Vast in scale, it contains details on almost 200 million Americans, among more than 5,000 files, which together amass almost 5 terabytes of data – making it one of the biggest leaks in history.

It reveals not only the huge amounts of data held on every individual voter, but how that data was used and manipulated by models and algorithms.

In 16 key battleground states, millions of Americans were separated by an algorithm into one of eight categories, also described as ‘audiences’, so they could then be targeted with tailored ads on Facebook and other platforms.

One of the categories was named ‘Deterrence’, which was later described publicly by Trump’s chief data scientist as containing people that the campaign “hope don’t show up to vote”.

Analysis by Channel 4 News shows Black Americans – historically a community targeted with voter suppression tactics – were disproportionately marked ‘Deterrence’ by the 2016 campaign.

In total, 3.5 million Black Americans were marked ‘Deterrence’.

In Georgia, despite Black people constituting 32% of the population, they made up 61% of the ‘Deterrence’ category. In North Carolina, Black people are 22% of the population but were 46% of ‘Deterrence’. In Wisconsin, Black people constitute just 5.4% of the population but made up 17% of ‘Deterrence’.

The disproportionate categorising of Black Americans for ‘Deterrence’ is seen across the US. Overall, people of colour labelled as Black, Hispanic, Asian and ‘Other’ groups made up 54% of the ‘Deterrence’ category. In contrast, other categories of voters the campaign wished to attract were overwhelmingly white.

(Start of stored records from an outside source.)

Simulation summary

Formula & Space group & Case & experiment & Theory & Remark & Result \\
\hline
1T-TiSeS & P3m1 & - & - & DFT-LDA & - & computed electronic band gap 0.0 eV \\
O6 Pb2 Sn1 Ti1 & Pmm2 & - & - & r²SCAN & - & cell volume per atom 13 A^3/atom \\
Bi2 O6 U1 & P$\bar{3}$m1 & - & - & MACE-MPA-0 (machine-learned potential) & - & cell volume per atom 14 A^3/atom \\
Ag1 Au3 Sb1 & C2/c & - & - & GGA-PBEsol & - & Debye characteristic temperature from elastic data 131.0 K \\
Ag4 Cu4 Ni1 & I4/mmm & - & - & HSE & - & heat of formation 0.1 eV per atom \\
Zr2CrN & P63/mmc & - & - & PET-OMat-S (machine-learned potential) & not the ground state & isotropic shear modulus μ (Hill approximation) 61.11 GPa; VRH-averaged elastic modulus E 154.0 GPa; C$_{11}$ 224.8 GPa; C$_{12}$ 104.2 GPa; C$_{13}$ 29.46 GPa; C$_{33}$ 202.7 GPa \\
C$_{18}$H$_{4}$F$_{4}$N$_{4}$S$_{4}$ & P$\bar{1}$ & at 1.5 GPa & - & rVV10 & - & hole effective mass m$_{h}$* harmonically averaged over directions 1.546 m₀ \\
Pt2 Sn1 U2 & P4/mbm & +3% shear strain between [100] and [001] & - & GGA-PBEsol & - & N(E) within ~0.2 eV of E$_{F}$ 2.694 states/eV per atom; DOS spin polarization near E$_{F}$ 74.85 %; largest on-site spin moment 1.620 Bohr magnetons; ΔE vs. the undeformed cell 2.293 meV/atom; τ$_{shear}$ 1.173 GPa \\
RhSi2 & Fm-3m & - & - & GGA-PBEsol & - & compression modulus 174 GPa \\
Ga1 O4 V1 & P1 & - & - & PET-MAD-S 1.6+D3(BJ) (machine-learned potential) & - & min. optical phonon freq. at Γ (imag. as negative) 73.72 cm-1 \\
RhCo3C & Pm-3m & - & - & GGA-PBEsol & - & N(E) within ~0.2 eV of E$_{F}$ 1.627 states/eV per atom; DOS spin polarization near E$_{F}$ -31.09 %; isotropic shear modulus μ (Hill approximation) 89.07 GPa; VRH-averaged elastic modulus E 234.0 GPa; C$_{11}$ 373.9 GPa; C$_{12}$ 126.9 GPa \\
K2AgAuSe2 & C2/m & - & - & r²SCAN & - & ρ 5.090 g/cm³; average nearest-neighbor distance 2.752 angstrom; lattice parameter a 8.316 angstrom; unit cell dimension b 6.540 angstrom; cell parameter along the c axis 6.493 angstrom; lattice parameter β (conventional cell) 91.69 deg \\
V2TiSi2C5 & P3m1 & - & - & GGA-PBEsol & - & cell volume per atom 11 A^3/atom \\
Lu2 Ni2 O7 & Fd$\bar{3}$m & - & - & HSE & - & computed minimum vertical band gap 1.918 eV; isotropic shear modulus μ (Hill approximation) 133.0 GPa; VRH-averaged elastic modulus E 332.8 GPa; C$_{11}$ 386.2 GPa; C$_{12}$ 141.0 GPa; C$_{44}$ 140.4 GPa \\
Rh3VAs4 & Pm & - & - & PBEsol+DMFT & - & maximum dynamically screened moment of a d shell in the paramagnetic state 1.079 Bohr magnetons; maximum equal-time d-shell moment 2.123 Bohr magnetons; QP mass enhancement 1.786 \\
CuCdGaS3 & Cc & P1 order with 71% unlike pairs & - & HSE & - & ρ 4.509 g/cm³; average nearest-neighbor distance 2.323 angstrom; lattice parameter a 6.807 angstrom; unit cell dimension b 11.65 angstrom; cell parameter along the c axis 6.800 angstrom; lattice parameter β (conventional cell) 111.0 deg \\
tetragonal BaTiO$_{3}$ & P4mm & +5.4% shear strain between [100] and [001] & BaTiO3 (P4mm): band gap 3.3 eV (n-type) & MN15 & - & computed electronic band gap 5.3 eV \\
HfZrSnTe6 & P3m1 & - & - & HSE & doubtful: it includes the strain energy of another functional's geometry & heat of formation -0.7 eV per atom \\
Cu3 Mn1 Ni1 Pd4 & Fmm2 & at 2 GPa & - & MACE-MPA-0 (machine-learned potential) & - & cell volume per atom 14 A^3/atom \\
Sc4Co2NiZn & R-3m & - & - & WC & - & N(E) within ~0.2 eV of E$_{F}$ 0.710 states/eV per atom \\
C1 S2 & R$\bar{3}$c & - & - & r²SCAN+rVV10 & - & effective mass of electrons 2.30 m₀ \\
Ni1 Pd1 Si1 & P4/nmm & - & - & RPA@r²SCAN & - & heat of formation -0.4 eV per atom \\
In1 Mn2 Pd4 Sn1 & R$\bar{3}$m & no spin & - & vdW-DF-cx & - & N(E) within ~0.4 eV of E$_{F}$ 1.831 states/eV per atom \\
ordered Sn$_{0.25}$Ge$_{0.125}$Si$_{0.625}$ & Imm2 & - & - & SevenNet-l3i5 (machine-learned potential) & - & cell volume per atom 24 A^3/atom \\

The 2016 campaign preceded the first fall in Black turnout in 20 years and allowed Donald Trump to take shock victories in key states like Wisconsin and Michigan by wafer-thin margins, reaching the White House despite losing the popular vote to Hillary Clinton.

Trump’s digital campaign, called ‘Project Alamo’ and based in San Antonio, Texas, involved a team from the now defunct British company Cambridge Analytica, working with a team from the Republican National Committee. Two senior members of the Cambridge Analytica team are working on the Trump 2020 campaign.

Cambridge Analytica collapsed after investigations by Channel 4 News, The Observer and the New York Times in 2018.
 
We knew Cambridge Analytica was doing this back in 2017. The new information is that they were working directly with the Trump campaign and with Facebook to build these voter profiles of 200 million Americans and targeting them with such pinpoint accuracy that Trump won exactly the states he needed by exactly the margins he needed.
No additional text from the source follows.